Sunday, May 20, 2001

Rain eases drought fears; more on way




By Howard Wilkinson
The Cincinnati Enquirer

        A solid, soaking rain over southwest Ohio and northern Kentucky Friday and Saturday helped calm fears of a full-scale drought this summer.

        But many local residents are still looking skyward and hoping for more.

        “If I could make it happen, I'd have it rain like that every other day for the next couple of weeks, a quarter- or half-inch at a time,” said Joe Boggs, Hamilton County's horticulture extension agent.

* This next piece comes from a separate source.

DFT results

With PBEsol, we obtain for rhombohedral RuRh (space group R-3m) a volume per atom of 13.4 A^3/atom. Calculations on a nitrogen atom occupying a boron lattice site in tetragonal Fe2B (space group I4/mcm) (substituted fraction x = 1/8) with PBEsol yield a density of electronic states g(E) within roughly 0.4 eV on either side of the Fermi level of 0.855 states/eV per atom, a spin polarisation in the vicinity of the Fermi level of -12.49 %, a cell spin magnetic moment of 27.59 μ_B and a maximum local spin moment of 1.796 μ_B. Calculations on a 2D form of 3R-GaSe (thickness 1 layer) with r2SCAN+rVV10 yield a calculated energy gap of 2.51 eV. As measured, GaSe (R3m) has a band gap of 3.0 eV (film, doped, 2 layers, 77 K, Scanning tunnelling spectroscopy). Calculations on InTe-I (1 0 1) (t_film = 8.3 Å) with PBE yield a VBM depth below vacuum of 4.47 eV. Calculations on L12 AgAu3 (space group Pm-3m) with WC yield a ΔEf of -0.05 eV/atom. With PBE+D3(BJ), we obtain for a sheet of TiIrBr6 (space group C2) (1 layer) a VBM depth below vacuum of 4.82 eV. With r2SCAN, we obtain for a copper atom occupying a manganese lattice site (next to 2 N) in tetragonal Mn6Ga2CN (space group P4/mmm) (16.7% Cu-doped) a density of electronic states g(E) within roughly 0.4 eV on either side of the Fermi level of 0.518 states/eV per atom, a spin polarisation in the vicinity of the Fermi level of -27.37 %, a cell spin magnetic moment of 14.2 μ_B and a maximum local spin moment of 3.074 μ_B. Calculations on tetragonal Zr2Si (1 0 1) (space group I4/mcm) (t_film = 8.2 Å) with PBE (remark: doubtful: it includes the strain energy of another functional's geometry) yield a surface energy γ of 1.98 J/m2. Calculations on a (110) surface slab of NbO (thickness ≈ 8 Å) with r2SCAN yield a work function of 3.25 eV. Calculations on tetragonal Mn2IrAu (space group P4/mmm) with PBE (remark: not the ground state; doubtful: it includes the strain energy of another functional's geometry) yield a ΔEf of -0.04 eV/atom. Calculations on rutile OsO2 (1 0 0) (t_film = 6.7 Å) with PBEsol yield an average nearest-neighbor distance of 1.936 Å, a height difference between the highest and lowest nuclei in the film of 6.465 Å and a smallest interatomic separation of 1.928 Å. Calculations on wurtzite AlAs (11-20) (t_film = 12.1 Å) with PET-OMat-S (machine-learned potential) yield a surface energy γ of 0.63 J/m2. Calculations on monoclinic InAl4P3As2 (space group Cm) with PBE yield an a of 6.960 Å, a unit-cell parameter b of 4.019 Å and a c lattice constant of 16.58 Å. With PBE+D3(BJ), we obtain for monoclinic BiSb3Se3Te3 (space group Cm) an a of 7.243 Å, a unit-cell parameter b of 4.181 Å and a c lattice constant of 19.44 Å. With PBE, we obtain for a chlorine atom occupying a tellurium lattice site (site 2 of 6) in a sheet of BiSb3Te6 (substituted fraction x = 1/12) (remark: doubtful) a cell spin magnetic moment of 0.295 μ_B and a maximum local spin moment of 0.019 μ_B. With PBEsol, we obtain for Fe4N (space group Pm-3m) an a of 3.700 Å. In experiments on it, a = 3.784 Å (γ').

        According to the National Weather Service, 1.24 inches of rain fell in the immediate Cincinnati area from Friday afternoon through midday Saturday, while similar amounts fell elsewhere in the Tristate.

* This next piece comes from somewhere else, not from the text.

Calculated properties

HSE06 on r²SCAN geometries run on amorphous InGaZnO4 cooled from the melt at 3 K/ps, O atom (of a hydroxyl; neighbours In at 2.19 Å (which has 6 O), In at 2.20 Å (5 O), In at 2.29 Å (5 O); H at 0.997 Å; 1.0 Å from the defect) at interstitial H (charge +1; as a hydroxyl; nearest metals In at 2.5 Å, In at 2.7 Å, In at 2.7 Å, Zn at 2.7 Å and Ga at 2.7 Å) (remark: such values missed their lab check; a learned potential made the glass) finished: ¹⁷O quadrupole coupling C_Q (eQV_zz/h) = -4.47 MHz, EFG tensor asymmetry = 0.21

        The soaking was far greater in central and south-central Ohio over that period, with 3 inches of rain in Ross County and nearly 7 inches pouring down in Scioto County along the Ohio River.

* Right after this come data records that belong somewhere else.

Simulation summary

At the PBE level, a (010) slab of Sn3Te2 in P2_1/m (8.1 Å thick film) shows a vacuum work function of 4.30 eV.
At the PBE level, a (11-20) slab of NbVN2 in P-6m2 (5.7 Å thick film) shows a mean density of states in a window of roughly ±0.2 eV centred on EF of 0.746 states/eV per atom.
According to rev-vdW-DF2, Ta replacing Mo in ε-MoO3 (substituted fraction x = 1/8) has a unit-cell parameter a of 3.905 Å, a unit cell dimension b of 3.722 Å, a cell length c of 7.257 Å, an average nearest-neighbor distance at the 4-coordinate dopant site of 1.924 Å and a relative change in mean atomic volume of 0.485 %.
According to MACE-MPA-0 (machine-learned potential), SnSi2CGe2 in Imm2 (remark: doubtful: it relaxed to a cell whose proportions differ from the given one's by over 8%) has an E_f of 0.28 eV per atom.
According to r²SCAN+D3(BJ)-ATM, a neutral Se vacancy in 1T-TiSe2 in P-3m1 (27-atom cell, Ti-rich) has a formation energy E_f of 0.33 eV.
According to rev-vdW-DF2, neutral Li in an interstitial position in HfZrGeSnO8 in I-4 (24-atom supercell, referenced to the pure elements) (remark: doubtful: it includes the strain energy of another functional's geometry) has a formation energy E_f of 0.70 eV.
According to r²SCAN, InAl2P3 in P3m1 has a calculated largest Eg near the Fermi energy of 1.581 eV and a calculated occupied-unoccupied gap of 1.581 eV.
At the PBEsol level, HfNb5N6 in P-6m2 shows a unit-cell parameter a of 2.978 Å and a cell length c of 16.49 Å.
At the PET-MAD-S 1.6 (machine-learned potential) level, a neutral Re-on-Mo antisite (site 1 of 2) in WMo2ReSe8 in Pmm2 (24-atom supercell, referenced to the pure elements) (remark: doubtful: it includes the strain energy of another functional's geometry) shows a formation energy E_f of 1.55 eV.
At the PBEsol level, an ultrathin sheet of PtAsBr in P3m1 (3-layer) (remark: doubtful) shows an electron affinity (EA) of 3.97 eV.
According to PBEsol, the (10-10) surface of CuZn in R-3m (3.8 Å film) has an average distance from each atom to its closest neighbor of 2.482 Å, a slab thickness between the outermost nuclei of 2.394 Å and a smallest interatomic separation of 2.462 Å.
At the PET-MAD-S 1.6 (machine-learned potential) level, ScCu2N2I in P-6m2 shows a K0 of 112 GPa.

        The rain prompted flash flood watches from the NWS for many Ohio counties, but the watches were dropped Saturday.

        The good news was that the rain Friday and Saturday made a significant dent in the rain shortfall that southern Ohio and northern Kentucky have been experiencing this spring — a shortfall that many fear could lead to a drought disaster this summer.

        In an average year, Cincinnati would have had nearly 16 inches of rain by this time. Even with the recent soaking, Greater Cincinnati remains 6.39 inches below average.

        However, NWS meteorologist Mike Ryan said the area is making progress; a week ago Cincinnati was more than 8 inches behind the normal rainfall total for the year.

        Mr. Ryan said the forecast for southwest Ohio this week calls for scattered showers and thunderstorms beginning Monday and continuing through most of the week.

        Mr. Boggs — an expert in trees, shrubs and turf — said he had been getting “very concerned” about the lack of rainfall.

        “It's particularly hard on trees in urban areas, because their root systems are often limited by sidewalks and streets,” Mr. Boggs said. “It takes a very deep, deep soaking to get to them. And the more we get, the better.”